Freezing cold showers in that old rink.
Obviously when you and Stephen went to Cardiff, you both got a bit of stick from the Durham fans whenever playing the Wasps. Did you find this difficult?
Not difficult although it was emotional. I tried to turn it round to spur me on. No matter what the circumstances you have to play to your best ability.
What was the maddest / strangest / funniest thing you experienced while playing for Durham?
Probably Paul Tilley in Ayr faking a heart attack in the dressing room in order to remove himself from a very dirty, tough game!
Durham v Whitley – the fiercest rivalry in British Hockey or a hyped-up by the fans and the press?
Yes it was fierce, but it’s difficult to say if it was the fiercest because it’s relative to those involved. I did look forward to those games though!
Who is / was your most-admired former Wasp and who was your toughest opponent?
Most admired would be Ron Katerynuk or Rick Brebant. Rick was a bit of a controversial figure in British hockey for a long time, but love him or hate him he was such a professional and a real competitor. There have been quite a few tough opponents and I was always in the line of fire, but probably Mike Ware was the toughest/most dangerous!
Having played right through it, and into the SuperLeague, do you think the Heineken era really was the “golden age” of the modern game?
Definitely.
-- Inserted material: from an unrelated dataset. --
Surrogate-model predictions

When Zn on the Si sublattice immediately neighbouring the P-on-O substitution in α-quartz SiO2 is calculated with ML-predicted HSE06 (remark: shallow levels aren't counted), the transition level above valence band (-2/-3) is 6.05 eV.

The sport was more accessible and yet in my opinion, more professional at that time. The leagues were well organized and more entertaining, with a true promotion/relegation system. The championship finals weekend was unique and renowned in British sport. I think the fact that the sport had long-term sponsorship from Heineken and Norwich Union yet the Super League failed for so long in capturing any main endorsements whatsoever, speaks for itself.
What was your reaction to the news the Wasps had been “sold” to Newcastle United back in 1995?
Initially I thought it was good news and hoped it would push hockey in Britain forward, at least to a more competitive level in Europe, but it failed to have any impact at all. Sir John Hall didn’t get his way and the big Sky deals did not follow.
How important would you say the Wasps and the old rink were to Durham?
Very important. They were the only really successful sports team in the city and they put Durham on the map.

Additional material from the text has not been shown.